_Task directions_. Restate word for word the lines of the entries below, starting with the line that holds "According to SCAN+rVV10, Hf4SnBN4" and ending with the line that holds "When cubic CaZrO3", and no others.

....

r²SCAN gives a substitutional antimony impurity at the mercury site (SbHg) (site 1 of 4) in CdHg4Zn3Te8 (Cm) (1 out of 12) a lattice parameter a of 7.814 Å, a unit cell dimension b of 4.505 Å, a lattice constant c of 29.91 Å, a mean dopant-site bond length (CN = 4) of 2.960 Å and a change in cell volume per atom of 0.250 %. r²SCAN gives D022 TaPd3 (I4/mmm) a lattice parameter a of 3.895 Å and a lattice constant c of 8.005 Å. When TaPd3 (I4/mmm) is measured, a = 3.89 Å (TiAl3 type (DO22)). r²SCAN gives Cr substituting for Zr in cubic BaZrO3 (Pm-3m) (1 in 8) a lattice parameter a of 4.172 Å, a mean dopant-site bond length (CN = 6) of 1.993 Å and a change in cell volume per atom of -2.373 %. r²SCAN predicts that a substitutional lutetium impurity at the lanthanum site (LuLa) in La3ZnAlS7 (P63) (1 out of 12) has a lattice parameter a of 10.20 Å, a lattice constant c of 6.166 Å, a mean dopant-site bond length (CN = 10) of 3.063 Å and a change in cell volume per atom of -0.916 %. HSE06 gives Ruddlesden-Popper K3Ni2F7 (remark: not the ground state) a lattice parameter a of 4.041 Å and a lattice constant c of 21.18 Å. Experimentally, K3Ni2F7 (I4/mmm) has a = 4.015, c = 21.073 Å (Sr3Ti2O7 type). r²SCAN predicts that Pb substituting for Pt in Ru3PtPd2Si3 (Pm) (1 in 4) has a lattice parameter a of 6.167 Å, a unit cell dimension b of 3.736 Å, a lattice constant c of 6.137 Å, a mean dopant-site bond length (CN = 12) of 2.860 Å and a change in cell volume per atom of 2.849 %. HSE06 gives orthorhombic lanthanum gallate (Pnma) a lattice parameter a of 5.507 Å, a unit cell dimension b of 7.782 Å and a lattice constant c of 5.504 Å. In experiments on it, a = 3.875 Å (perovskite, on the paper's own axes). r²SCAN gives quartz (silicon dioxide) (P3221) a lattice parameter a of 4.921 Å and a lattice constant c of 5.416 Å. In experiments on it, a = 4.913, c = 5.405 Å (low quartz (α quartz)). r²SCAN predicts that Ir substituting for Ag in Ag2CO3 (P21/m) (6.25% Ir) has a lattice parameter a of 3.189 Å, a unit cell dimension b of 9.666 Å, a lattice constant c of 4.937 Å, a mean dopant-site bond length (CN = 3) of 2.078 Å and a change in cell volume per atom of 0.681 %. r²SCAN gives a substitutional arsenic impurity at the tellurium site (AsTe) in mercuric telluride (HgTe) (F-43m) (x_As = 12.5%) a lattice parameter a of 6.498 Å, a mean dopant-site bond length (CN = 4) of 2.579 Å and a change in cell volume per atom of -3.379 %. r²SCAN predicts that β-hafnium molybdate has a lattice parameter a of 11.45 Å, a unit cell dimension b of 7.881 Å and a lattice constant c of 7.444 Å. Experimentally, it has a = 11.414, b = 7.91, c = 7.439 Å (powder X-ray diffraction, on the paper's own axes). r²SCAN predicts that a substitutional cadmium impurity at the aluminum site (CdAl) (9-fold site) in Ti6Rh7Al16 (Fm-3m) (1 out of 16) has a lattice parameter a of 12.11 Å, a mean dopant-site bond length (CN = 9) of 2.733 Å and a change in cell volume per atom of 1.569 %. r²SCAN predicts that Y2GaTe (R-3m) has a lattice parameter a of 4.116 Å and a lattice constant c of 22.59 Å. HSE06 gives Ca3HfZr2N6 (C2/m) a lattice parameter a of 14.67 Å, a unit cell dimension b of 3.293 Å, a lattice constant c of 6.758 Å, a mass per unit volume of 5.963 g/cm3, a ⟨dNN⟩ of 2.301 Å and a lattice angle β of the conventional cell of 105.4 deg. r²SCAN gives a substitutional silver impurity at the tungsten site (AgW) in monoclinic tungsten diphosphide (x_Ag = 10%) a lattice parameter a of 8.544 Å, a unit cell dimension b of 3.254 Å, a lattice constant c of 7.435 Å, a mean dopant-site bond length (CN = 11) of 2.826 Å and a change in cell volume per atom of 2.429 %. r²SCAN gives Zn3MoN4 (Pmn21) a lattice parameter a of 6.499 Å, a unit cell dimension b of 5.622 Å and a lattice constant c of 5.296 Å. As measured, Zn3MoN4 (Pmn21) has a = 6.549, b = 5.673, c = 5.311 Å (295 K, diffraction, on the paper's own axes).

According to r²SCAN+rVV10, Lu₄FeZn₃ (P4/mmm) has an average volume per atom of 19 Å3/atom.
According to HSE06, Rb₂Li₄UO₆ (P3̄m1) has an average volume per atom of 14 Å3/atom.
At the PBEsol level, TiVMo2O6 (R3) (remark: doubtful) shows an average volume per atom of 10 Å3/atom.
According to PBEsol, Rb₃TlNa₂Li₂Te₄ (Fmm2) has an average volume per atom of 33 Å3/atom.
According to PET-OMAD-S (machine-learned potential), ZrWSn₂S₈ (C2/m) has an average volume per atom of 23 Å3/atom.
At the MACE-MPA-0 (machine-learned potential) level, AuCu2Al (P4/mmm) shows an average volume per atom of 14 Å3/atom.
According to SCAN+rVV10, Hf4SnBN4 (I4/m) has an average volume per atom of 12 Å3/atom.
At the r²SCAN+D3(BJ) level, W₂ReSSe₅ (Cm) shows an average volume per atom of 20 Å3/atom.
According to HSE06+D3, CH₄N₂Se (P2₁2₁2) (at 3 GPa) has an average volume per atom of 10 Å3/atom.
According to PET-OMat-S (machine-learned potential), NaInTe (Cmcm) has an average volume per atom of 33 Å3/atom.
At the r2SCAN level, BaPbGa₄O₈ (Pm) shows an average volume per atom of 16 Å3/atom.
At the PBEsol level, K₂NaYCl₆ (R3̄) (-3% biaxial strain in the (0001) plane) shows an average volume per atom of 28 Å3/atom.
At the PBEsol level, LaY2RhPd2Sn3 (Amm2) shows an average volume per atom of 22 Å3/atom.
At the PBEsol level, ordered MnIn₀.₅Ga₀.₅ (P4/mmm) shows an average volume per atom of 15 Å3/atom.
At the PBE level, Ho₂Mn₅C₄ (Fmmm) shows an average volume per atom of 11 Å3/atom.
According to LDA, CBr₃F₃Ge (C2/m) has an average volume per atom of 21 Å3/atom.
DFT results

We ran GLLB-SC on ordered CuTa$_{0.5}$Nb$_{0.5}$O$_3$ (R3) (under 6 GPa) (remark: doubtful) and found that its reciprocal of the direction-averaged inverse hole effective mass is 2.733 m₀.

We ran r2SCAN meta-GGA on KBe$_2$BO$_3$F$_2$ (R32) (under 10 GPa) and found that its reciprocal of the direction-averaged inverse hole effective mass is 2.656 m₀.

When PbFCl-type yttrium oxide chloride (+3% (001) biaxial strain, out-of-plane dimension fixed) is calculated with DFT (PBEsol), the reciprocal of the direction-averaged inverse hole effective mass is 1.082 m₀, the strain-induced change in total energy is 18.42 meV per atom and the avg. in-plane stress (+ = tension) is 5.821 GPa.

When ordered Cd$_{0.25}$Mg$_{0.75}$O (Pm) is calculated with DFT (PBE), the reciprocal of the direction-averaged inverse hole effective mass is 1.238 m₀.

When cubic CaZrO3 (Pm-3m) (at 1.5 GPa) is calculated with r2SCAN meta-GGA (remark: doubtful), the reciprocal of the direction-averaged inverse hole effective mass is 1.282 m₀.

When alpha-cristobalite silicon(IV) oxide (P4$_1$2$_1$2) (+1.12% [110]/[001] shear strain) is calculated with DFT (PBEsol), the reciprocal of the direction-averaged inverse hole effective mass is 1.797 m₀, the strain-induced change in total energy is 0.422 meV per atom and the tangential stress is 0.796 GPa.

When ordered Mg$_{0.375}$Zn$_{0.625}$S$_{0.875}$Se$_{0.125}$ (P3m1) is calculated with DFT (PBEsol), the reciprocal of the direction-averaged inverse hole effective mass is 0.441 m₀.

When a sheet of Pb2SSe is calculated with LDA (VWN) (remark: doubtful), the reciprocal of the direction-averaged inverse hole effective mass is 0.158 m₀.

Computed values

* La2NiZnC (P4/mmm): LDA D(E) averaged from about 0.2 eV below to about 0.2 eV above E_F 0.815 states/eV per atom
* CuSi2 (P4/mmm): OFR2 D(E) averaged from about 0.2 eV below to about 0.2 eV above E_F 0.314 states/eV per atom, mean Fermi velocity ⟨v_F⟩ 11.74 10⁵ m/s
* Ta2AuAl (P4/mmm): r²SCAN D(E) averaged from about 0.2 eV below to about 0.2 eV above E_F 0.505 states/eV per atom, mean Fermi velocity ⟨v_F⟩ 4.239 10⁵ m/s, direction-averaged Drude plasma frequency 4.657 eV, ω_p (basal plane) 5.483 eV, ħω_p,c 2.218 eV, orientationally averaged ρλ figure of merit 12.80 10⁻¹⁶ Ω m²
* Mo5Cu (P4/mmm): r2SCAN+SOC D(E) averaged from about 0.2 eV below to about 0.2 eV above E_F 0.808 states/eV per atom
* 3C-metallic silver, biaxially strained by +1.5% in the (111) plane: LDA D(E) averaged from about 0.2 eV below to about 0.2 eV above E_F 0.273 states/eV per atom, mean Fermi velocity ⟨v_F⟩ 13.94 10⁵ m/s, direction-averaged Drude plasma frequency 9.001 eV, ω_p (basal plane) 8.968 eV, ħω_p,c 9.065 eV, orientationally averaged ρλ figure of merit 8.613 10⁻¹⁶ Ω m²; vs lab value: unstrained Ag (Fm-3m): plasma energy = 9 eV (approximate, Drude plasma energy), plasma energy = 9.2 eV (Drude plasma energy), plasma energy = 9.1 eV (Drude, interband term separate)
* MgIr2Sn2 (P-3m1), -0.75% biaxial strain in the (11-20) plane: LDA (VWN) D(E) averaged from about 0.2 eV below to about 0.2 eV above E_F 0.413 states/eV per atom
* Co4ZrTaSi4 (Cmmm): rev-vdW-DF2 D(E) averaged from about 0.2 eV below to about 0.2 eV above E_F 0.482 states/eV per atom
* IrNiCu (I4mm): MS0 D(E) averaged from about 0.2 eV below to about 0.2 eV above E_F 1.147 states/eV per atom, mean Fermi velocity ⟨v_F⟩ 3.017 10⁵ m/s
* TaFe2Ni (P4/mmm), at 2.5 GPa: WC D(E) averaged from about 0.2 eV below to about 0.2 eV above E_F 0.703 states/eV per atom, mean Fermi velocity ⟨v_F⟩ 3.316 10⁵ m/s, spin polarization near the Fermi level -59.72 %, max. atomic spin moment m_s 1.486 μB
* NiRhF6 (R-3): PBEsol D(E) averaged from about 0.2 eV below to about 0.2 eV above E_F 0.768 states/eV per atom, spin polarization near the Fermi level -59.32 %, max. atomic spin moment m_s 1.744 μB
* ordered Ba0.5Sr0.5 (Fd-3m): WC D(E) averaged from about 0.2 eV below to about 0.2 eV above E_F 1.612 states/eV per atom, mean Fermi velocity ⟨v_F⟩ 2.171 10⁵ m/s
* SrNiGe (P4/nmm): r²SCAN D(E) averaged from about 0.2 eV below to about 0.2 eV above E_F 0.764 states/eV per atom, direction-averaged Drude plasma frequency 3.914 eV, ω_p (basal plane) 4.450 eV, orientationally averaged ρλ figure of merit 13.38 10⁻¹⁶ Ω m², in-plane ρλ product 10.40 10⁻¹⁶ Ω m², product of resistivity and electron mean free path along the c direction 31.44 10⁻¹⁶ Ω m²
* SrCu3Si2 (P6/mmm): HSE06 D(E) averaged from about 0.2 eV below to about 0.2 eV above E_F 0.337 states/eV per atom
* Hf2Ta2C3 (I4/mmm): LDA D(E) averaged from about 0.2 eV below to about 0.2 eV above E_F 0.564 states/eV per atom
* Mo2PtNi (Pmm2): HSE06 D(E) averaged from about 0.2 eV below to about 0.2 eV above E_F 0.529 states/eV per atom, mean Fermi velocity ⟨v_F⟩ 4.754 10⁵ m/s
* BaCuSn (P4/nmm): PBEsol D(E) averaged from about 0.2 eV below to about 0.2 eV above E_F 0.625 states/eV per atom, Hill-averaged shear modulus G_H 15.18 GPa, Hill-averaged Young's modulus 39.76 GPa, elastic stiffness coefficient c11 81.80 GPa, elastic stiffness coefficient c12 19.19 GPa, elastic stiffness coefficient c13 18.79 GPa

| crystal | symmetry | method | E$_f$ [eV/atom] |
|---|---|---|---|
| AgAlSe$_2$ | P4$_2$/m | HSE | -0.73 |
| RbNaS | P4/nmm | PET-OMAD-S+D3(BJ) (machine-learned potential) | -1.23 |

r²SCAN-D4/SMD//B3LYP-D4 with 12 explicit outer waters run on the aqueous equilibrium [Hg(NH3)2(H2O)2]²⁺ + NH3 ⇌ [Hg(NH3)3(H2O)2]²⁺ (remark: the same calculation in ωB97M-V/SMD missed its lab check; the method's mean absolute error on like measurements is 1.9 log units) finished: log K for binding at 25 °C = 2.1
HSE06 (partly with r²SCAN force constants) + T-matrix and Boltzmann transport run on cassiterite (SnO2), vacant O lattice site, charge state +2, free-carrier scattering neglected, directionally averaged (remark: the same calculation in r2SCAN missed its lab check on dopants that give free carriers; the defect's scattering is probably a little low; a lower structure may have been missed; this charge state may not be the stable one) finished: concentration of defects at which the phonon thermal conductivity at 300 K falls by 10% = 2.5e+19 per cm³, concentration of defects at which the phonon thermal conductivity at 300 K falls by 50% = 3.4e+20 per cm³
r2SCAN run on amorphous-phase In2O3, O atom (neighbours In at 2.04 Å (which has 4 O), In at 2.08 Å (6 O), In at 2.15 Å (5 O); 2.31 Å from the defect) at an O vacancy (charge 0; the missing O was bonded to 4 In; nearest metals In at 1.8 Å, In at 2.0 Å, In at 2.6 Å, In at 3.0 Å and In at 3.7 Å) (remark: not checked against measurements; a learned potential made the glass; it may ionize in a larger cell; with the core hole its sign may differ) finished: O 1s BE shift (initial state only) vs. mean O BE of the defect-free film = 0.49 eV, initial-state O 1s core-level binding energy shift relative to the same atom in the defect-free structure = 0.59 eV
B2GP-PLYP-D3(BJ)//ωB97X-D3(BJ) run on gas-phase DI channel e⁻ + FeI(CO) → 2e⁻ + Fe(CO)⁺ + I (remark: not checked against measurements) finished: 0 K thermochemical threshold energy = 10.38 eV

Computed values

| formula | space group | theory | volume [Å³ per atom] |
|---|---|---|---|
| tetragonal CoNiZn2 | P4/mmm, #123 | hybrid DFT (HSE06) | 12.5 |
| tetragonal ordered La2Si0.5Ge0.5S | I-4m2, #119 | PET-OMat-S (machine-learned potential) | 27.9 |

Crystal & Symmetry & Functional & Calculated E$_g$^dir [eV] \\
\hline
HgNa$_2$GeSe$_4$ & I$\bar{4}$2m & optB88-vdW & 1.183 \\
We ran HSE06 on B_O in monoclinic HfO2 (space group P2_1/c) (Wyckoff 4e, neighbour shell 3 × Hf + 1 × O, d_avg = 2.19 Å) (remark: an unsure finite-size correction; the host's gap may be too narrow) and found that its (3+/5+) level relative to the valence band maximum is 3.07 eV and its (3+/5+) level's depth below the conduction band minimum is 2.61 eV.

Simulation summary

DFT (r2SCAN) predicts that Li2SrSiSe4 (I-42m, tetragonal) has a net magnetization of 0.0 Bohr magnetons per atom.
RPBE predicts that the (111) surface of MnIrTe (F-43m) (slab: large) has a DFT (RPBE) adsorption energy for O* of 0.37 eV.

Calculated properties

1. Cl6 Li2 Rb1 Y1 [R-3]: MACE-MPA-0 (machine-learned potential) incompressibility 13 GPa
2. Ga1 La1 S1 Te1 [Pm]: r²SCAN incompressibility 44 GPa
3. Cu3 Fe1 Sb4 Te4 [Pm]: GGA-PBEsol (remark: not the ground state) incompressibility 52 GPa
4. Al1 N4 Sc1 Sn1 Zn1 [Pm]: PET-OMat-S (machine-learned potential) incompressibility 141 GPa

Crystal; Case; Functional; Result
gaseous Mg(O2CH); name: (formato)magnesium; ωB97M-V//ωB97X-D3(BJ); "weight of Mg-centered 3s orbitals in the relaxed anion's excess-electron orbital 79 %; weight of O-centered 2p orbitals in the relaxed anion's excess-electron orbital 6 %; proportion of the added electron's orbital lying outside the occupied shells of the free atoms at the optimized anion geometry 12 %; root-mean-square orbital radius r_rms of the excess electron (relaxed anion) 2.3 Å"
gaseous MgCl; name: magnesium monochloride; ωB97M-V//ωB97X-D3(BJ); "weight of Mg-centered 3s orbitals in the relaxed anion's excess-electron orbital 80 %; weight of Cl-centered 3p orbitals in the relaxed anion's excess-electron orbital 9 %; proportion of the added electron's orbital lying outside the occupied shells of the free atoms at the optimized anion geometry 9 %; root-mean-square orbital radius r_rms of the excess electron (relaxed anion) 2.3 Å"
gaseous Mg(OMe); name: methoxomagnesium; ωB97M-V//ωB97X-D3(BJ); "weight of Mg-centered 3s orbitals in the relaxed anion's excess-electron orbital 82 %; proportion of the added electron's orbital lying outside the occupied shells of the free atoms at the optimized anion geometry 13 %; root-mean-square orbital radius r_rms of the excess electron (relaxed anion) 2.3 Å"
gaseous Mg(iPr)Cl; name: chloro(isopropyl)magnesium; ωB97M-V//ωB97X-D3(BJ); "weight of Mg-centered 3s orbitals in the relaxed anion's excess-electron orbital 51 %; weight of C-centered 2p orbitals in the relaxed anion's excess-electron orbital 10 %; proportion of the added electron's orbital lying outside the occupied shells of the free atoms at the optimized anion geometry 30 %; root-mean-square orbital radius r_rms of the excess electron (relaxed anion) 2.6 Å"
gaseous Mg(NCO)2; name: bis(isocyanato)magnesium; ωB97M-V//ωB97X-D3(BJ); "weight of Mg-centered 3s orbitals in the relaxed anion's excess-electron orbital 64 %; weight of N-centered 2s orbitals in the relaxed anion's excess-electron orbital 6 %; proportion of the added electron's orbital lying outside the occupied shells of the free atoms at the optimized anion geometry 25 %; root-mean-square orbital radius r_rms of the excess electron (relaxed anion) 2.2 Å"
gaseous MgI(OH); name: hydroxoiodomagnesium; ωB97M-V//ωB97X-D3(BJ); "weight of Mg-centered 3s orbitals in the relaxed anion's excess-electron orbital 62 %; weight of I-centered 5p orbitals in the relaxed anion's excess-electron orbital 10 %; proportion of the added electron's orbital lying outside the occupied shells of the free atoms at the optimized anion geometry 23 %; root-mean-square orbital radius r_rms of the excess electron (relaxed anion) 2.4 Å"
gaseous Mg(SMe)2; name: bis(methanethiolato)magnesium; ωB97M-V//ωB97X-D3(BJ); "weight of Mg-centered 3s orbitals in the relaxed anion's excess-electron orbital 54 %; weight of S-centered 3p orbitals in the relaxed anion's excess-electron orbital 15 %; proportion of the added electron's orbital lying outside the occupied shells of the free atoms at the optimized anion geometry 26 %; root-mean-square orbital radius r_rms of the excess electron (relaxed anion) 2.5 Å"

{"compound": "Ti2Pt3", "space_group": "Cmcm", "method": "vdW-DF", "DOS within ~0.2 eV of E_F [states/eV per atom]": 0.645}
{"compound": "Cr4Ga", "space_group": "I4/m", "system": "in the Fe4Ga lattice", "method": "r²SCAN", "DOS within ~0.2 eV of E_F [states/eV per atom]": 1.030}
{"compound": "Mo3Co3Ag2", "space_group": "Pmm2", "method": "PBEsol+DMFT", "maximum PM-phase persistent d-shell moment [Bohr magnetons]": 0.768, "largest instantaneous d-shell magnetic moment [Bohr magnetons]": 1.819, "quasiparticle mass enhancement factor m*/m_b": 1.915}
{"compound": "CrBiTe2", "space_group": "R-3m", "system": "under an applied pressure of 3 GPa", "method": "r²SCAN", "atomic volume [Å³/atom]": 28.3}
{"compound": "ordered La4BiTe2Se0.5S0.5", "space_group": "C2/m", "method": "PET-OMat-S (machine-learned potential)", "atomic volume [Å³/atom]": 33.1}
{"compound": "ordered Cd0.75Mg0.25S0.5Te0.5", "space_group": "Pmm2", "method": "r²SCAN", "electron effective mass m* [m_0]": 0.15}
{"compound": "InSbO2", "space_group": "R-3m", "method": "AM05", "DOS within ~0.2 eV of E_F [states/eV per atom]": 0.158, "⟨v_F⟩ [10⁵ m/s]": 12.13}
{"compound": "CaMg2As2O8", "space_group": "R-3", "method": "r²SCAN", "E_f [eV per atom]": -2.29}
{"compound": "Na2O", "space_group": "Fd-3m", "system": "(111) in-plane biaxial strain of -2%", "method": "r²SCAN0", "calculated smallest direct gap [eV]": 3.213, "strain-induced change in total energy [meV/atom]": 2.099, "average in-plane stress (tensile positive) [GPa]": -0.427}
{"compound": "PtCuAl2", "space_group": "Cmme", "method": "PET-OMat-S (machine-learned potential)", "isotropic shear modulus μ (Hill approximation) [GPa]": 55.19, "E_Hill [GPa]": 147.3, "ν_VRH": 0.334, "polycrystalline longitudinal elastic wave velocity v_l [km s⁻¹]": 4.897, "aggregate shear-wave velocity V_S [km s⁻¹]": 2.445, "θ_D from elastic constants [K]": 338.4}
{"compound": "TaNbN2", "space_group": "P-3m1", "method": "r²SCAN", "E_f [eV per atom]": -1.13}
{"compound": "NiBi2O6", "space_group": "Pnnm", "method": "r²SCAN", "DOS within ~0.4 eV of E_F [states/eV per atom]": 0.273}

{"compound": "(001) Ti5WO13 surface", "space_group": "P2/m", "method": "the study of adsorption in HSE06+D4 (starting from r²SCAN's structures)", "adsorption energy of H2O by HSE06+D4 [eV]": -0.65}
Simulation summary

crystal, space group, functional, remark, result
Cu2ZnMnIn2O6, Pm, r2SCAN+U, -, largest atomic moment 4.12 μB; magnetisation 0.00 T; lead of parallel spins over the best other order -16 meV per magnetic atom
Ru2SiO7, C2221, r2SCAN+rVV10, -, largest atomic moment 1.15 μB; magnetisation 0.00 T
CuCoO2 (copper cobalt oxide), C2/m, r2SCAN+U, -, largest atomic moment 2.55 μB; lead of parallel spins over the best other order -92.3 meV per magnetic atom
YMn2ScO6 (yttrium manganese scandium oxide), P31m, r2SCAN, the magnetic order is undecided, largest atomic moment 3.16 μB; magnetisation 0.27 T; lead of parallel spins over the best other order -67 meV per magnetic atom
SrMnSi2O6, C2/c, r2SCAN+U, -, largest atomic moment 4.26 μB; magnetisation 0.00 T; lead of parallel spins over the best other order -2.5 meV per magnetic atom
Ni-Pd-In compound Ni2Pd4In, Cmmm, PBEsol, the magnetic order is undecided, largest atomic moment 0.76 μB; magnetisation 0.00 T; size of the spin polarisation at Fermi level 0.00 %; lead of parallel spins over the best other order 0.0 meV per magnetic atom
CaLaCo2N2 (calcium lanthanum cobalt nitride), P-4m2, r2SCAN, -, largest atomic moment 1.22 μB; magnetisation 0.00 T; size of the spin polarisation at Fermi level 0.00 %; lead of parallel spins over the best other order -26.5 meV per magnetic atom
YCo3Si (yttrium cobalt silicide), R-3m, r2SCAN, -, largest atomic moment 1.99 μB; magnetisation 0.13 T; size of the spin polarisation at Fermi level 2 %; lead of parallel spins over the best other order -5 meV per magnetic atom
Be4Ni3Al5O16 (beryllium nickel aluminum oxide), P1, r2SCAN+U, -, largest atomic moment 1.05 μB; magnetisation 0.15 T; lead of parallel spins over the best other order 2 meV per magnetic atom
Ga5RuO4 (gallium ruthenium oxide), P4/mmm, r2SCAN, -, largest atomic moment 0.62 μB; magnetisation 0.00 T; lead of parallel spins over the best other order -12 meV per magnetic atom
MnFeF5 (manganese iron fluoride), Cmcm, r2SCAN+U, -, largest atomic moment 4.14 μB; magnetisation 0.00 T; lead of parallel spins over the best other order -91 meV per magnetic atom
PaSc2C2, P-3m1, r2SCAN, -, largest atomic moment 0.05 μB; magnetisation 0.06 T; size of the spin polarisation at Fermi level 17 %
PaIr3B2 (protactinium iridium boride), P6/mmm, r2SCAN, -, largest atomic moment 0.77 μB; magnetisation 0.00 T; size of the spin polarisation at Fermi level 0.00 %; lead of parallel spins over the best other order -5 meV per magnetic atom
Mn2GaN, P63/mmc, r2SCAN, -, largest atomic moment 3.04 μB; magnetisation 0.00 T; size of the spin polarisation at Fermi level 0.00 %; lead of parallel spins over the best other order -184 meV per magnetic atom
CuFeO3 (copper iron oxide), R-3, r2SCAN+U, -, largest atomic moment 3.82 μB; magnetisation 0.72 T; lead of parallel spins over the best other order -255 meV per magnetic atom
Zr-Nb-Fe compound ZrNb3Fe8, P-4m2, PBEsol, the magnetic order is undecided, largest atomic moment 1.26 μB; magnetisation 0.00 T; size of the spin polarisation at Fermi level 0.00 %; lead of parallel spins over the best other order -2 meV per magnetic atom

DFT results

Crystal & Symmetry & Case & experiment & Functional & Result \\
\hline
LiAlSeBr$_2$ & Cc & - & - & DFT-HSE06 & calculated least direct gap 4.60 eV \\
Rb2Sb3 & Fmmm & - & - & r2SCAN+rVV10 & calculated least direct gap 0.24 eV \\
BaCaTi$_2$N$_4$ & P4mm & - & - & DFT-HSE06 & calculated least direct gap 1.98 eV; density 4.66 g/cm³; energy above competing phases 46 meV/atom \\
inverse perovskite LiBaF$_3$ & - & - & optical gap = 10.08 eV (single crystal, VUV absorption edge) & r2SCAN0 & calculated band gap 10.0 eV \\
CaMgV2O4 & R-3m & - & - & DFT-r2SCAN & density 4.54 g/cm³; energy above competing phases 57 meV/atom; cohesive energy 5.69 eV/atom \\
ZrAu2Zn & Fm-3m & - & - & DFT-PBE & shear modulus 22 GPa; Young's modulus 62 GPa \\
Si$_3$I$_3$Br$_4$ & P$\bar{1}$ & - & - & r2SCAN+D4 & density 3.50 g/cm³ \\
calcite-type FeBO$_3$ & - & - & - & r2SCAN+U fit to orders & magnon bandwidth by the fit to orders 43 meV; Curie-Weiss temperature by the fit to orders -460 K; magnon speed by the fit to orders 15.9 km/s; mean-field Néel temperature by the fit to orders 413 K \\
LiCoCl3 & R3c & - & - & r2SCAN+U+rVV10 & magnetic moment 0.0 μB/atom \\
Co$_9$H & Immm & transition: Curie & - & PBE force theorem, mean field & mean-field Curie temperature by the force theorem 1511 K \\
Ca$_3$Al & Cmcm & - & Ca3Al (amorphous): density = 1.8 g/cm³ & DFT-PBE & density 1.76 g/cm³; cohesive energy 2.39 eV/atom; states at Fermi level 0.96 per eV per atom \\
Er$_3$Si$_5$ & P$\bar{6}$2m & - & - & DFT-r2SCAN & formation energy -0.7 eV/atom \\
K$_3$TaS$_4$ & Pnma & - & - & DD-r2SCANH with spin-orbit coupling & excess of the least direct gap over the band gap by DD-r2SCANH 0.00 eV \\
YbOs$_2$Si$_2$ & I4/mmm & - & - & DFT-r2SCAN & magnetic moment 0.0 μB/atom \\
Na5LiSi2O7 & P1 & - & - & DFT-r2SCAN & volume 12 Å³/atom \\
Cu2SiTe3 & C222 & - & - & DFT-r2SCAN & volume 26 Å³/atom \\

....

_Response to this task_.
According to SCAN+rVV10, Hf4SnBN4 (I4/m) has an average volume per atom of 12 Å3/atom.
At the r²SCAN+D3(BJ) level, W₂ReSSe₅ (Cm) shows an average volume per atom of 20 Å3/atom.
According to HSE06+D3, CH₄N₂Se (P2₁2₁2) (at 3 GPa) has an average volume per atom of 10 Å3/atom.
According to PET-OMat-S (machine-learned potential), NaInTe (Cmcm) has an average volume per atom of 33 Å3/atom.
At the r2SCAN level, BaPbGa₄O₈ (Pm) shows an average volume per atom of 16 Å3/atom.
At the PBEsol level, K₂NaYCl₆ (R3̄) (-3% biaxial strain in the (0001) plane) shows an average volume per atom of 28 Å3/atom.
At the PBEsol level, LaY2RhPd2Sn3 (Amm2) shows an average volume per atom of 22 Å3/atom.
At the PBEsol level, ordered MnIn₀.₅Ga₀.₅ (P4/mmm) shows an average volume per atom of 15 Å3/atom.
At the PBE level, Ho₂Mn₅C₄ (Fmmm) shows an average volume per atom of 11 Å3/atom.
According to LDA, CBr₃F₃Ge (C2/m) has an average volume per atom of 21 Å3/atom.
DFT results

We ran GLLB-SC on ordered CuTa$_{0.5}$Nb$_{0.5}$O$_3$ (R3) (under 6 GPa) (remark: doubtful) and found that its reciprocal of the direction-averaged inverse hole effective mass is 2.733 m₀.

We ran r2SCAN meta-GGA on KBe$_2$BO$_3$F$_2$ (R32) (under 10 GPa) and found that its reciprocal of the direction-averaged inverse hole effective mass is 2.656 m₀.

When PbFCl-type yttrium oxide chloride (+3% (001) biaxial strain, out-of-plane dimension fixed) is calculated with DFT (PBEsol), the reciprocal of the direction-averaged inverse hole effective mass is 1.082 m₀, the strain-induced change in total energy is 18.42 meV per atom and the avg. in-plane stress (+ = tension) is 5.821 GPa.

When ordered Cd$_{0.25}$Mg$_{0.75}$O (Pm) is calculated with DFT (PBE), the reciprocal of the direction-averaged inverse hole effective mass is 1.238 m₀.

When cubic CaZrO3 (Pm-3m) (at 1.5 GPa) is calculated with r2SCAN meta-GGA (remark: doubtful), the reciprocal of the direction-averaged inverse hole effective mass is 1.282 m₀.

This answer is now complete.